Return, from the data that follows, each line that holds the word "elasticity".

----- RECORDS SHOWN -----

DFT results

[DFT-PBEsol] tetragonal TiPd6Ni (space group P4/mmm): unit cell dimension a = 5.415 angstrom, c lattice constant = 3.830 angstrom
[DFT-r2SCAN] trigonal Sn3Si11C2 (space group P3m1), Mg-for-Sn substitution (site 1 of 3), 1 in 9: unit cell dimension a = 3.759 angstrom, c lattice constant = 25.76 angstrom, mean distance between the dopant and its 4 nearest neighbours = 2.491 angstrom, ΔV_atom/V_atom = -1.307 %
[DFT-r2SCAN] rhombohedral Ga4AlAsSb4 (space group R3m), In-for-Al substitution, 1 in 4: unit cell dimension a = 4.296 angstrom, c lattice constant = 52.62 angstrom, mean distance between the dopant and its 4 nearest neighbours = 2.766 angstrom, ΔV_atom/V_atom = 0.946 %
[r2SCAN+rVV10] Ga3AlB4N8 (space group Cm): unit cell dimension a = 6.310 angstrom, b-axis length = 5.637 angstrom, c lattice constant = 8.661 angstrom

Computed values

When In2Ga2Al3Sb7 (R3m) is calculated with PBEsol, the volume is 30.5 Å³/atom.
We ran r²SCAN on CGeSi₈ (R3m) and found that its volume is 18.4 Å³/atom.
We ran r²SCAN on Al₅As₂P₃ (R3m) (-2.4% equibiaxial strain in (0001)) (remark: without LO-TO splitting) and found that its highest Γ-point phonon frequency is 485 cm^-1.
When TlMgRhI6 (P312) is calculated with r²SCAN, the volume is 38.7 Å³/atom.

-----
----- RECORDS SHOWN -----

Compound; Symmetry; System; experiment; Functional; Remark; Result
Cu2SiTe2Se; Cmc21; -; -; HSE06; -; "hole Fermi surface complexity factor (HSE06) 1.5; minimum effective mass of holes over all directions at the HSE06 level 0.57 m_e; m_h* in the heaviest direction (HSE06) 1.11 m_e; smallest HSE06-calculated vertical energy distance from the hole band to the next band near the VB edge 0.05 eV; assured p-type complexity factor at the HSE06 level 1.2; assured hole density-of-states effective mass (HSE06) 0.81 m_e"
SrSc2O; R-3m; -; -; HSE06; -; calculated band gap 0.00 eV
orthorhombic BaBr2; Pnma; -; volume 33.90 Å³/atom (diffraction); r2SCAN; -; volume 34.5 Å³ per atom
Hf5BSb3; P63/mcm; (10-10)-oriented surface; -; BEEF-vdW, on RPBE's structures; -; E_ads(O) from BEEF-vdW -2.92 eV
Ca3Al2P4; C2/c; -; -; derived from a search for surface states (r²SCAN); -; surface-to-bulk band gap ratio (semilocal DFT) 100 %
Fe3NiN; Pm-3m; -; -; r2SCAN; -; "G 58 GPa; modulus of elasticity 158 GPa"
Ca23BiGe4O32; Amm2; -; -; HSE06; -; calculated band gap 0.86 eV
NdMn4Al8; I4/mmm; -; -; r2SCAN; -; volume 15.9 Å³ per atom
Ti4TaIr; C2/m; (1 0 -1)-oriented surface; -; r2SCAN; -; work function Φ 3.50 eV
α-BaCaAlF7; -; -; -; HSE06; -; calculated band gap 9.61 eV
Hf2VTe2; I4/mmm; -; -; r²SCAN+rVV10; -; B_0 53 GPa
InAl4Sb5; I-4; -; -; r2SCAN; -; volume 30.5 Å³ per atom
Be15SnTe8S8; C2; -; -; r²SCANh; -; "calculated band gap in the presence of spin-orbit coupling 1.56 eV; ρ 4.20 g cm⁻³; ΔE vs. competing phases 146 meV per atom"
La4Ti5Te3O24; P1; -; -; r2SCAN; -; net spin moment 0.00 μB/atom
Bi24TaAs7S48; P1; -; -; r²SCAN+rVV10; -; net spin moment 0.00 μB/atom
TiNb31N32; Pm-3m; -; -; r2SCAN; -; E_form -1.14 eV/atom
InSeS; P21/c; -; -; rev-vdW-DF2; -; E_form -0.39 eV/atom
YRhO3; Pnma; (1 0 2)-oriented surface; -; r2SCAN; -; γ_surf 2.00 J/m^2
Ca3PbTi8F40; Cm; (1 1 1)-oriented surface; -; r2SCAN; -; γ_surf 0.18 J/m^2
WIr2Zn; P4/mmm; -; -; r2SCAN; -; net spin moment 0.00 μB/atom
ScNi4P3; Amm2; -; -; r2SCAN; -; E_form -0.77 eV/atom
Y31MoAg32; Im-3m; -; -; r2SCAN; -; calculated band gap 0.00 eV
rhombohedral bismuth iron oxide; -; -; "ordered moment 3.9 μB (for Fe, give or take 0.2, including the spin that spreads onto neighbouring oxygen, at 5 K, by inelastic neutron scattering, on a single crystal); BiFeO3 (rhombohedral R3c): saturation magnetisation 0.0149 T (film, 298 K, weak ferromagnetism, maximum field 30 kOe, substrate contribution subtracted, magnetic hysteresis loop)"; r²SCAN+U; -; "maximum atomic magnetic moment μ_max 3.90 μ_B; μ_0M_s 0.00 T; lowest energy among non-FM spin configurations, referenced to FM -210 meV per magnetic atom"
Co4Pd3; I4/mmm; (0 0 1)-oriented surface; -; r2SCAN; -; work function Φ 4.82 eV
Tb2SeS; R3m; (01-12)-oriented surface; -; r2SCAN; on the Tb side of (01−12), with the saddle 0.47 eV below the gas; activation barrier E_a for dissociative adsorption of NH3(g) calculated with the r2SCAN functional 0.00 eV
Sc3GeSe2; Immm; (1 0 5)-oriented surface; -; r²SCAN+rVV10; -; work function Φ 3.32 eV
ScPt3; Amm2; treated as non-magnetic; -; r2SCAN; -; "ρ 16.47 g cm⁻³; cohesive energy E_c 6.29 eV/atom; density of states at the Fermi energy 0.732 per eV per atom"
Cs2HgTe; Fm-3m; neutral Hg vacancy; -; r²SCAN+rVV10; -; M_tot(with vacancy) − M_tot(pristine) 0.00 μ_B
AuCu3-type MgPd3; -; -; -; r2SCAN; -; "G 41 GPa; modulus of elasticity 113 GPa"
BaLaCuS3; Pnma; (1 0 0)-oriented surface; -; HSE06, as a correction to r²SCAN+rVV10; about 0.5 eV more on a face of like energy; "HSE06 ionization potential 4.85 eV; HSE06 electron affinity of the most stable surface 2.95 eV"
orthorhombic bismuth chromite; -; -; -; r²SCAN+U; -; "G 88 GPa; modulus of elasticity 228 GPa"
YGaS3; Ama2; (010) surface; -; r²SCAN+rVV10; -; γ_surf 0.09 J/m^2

-----

SOLVED PROBLEM -
Fe3NiN; Pm-3m; -; -; r2SCAN; -; "G 58 GPa; modulus of elasticity 158 GPa"
AuCu3-type MgPd3; -; -; -; r2SCAN; -; "G 41 GPa; modulus of elasticity 113 GPa"
orthorhombic bismuth chromite; -; -; -; r²SCAN+U; -; "G 88 GPa; modulus of elasticity 228 GPa"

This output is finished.